- _Requirement_
Your answer should consist only of the lines below from the one with "When Sr4PBiO (space" through the one with "We ran DFT (r2SCAN) on MnGaGe", copied exactly.

- _The data_
-- -- --

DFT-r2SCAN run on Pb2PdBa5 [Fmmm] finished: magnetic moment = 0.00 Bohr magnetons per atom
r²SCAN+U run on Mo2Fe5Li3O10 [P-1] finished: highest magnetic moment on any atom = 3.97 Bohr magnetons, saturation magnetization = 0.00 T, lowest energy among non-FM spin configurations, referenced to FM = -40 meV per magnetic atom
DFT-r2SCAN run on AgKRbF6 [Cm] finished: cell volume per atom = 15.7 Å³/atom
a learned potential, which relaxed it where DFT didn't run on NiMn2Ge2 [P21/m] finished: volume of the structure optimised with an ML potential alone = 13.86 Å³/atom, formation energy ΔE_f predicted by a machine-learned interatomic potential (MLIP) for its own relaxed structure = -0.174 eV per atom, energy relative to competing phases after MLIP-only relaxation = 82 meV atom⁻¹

-- -- --

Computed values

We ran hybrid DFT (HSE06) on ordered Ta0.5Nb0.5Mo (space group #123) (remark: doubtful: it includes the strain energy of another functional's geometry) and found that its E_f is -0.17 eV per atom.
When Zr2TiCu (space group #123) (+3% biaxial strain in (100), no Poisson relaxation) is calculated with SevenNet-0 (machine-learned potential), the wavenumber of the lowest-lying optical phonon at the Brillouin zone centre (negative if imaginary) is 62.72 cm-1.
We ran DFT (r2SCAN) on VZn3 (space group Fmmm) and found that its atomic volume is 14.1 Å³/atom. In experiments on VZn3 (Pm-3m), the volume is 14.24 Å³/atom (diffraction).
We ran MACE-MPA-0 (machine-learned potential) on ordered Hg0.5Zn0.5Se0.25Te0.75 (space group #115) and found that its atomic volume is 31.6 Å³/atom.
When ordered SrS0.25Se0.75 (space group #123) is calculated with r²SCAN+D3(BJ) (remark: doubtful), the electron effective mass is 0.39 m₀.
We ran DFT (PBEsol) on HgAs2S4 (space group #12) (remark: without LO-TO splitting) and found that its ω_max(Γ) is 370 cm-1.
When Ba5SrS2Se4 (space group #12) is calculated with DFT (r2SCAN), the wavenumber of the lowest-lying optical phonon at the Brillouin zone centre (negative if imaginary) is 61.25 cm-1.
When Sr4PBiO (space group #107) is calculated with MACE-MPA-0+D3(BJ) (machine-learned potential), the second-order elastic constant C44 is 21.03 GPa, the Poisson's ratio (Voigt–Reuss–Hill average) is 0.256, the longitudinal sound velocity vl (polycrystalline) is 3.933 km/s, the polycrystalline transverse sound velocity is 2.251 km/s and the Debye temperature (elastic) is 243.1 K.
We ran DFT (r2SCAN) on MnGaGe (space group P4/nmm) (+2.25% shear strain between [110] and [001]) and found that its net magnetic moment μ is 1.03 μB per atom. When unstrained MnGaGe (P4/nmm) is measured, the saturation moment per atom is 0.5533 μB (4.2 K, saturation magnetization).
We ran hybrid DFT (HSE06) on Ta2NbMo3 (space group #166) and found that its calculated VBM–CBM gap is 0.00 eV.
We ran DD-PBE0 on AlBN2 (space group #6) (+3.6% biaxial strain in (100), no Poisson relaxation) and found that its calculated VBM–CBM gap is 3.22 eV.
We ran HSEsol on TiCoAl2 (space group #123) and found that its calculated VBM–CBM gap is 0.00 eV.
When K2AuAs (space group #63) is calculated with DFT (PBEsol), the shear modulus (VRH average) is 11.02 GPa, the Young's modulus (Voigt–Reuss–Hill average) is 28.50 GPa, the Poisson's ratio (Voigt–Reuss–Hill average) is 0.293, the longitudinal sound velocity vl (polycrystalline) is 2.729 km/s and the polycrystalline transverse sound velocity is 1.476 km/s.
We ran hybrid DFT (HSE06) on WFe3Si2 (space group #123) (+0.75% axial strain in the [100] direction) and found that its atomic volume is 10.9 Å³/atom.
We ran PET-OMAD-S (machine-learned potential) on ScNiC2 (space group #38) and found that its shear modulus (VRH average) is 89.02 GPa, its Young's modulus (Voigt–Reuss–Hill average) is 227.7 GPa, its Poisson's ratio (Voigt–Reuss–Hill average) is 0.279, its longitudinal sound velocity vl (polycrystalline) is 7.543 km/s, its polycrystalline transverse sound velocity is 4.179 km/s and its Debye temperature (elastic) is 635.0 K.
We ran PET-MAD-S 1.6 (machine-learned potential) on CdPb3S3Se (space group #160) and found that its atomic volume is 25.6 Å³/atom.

-- -- --

- _Answer section_
When Sr4PBiO (space group #107) is calculated with MACE-MPA-0+D3(BJ) (machine-learned potential), the second-order elastic constant C44 is 21.03 GPa, the Poisson's ratio (Voigt–Reuss–Hill average) is 0.256, the longitudinal sound velocity vl (polycrystalline) is 3.933 km/s, the polycrystalline transverse sound velocity is 2.251 km/s and the Debye temperature (elastic) is 243.1 K.
We ran DFT (r2SCAN) on MnGaGe (space group P4/nmm) (+2.25% shear strain between [110] and [001]) and found that its net magnetic moment μ is 1.03 μB per atom. When unstrained MnGaGe (P4/nmm) is measured, the saturation moment per atom is 0.5533 μB (4.2 K, saturation magnetization).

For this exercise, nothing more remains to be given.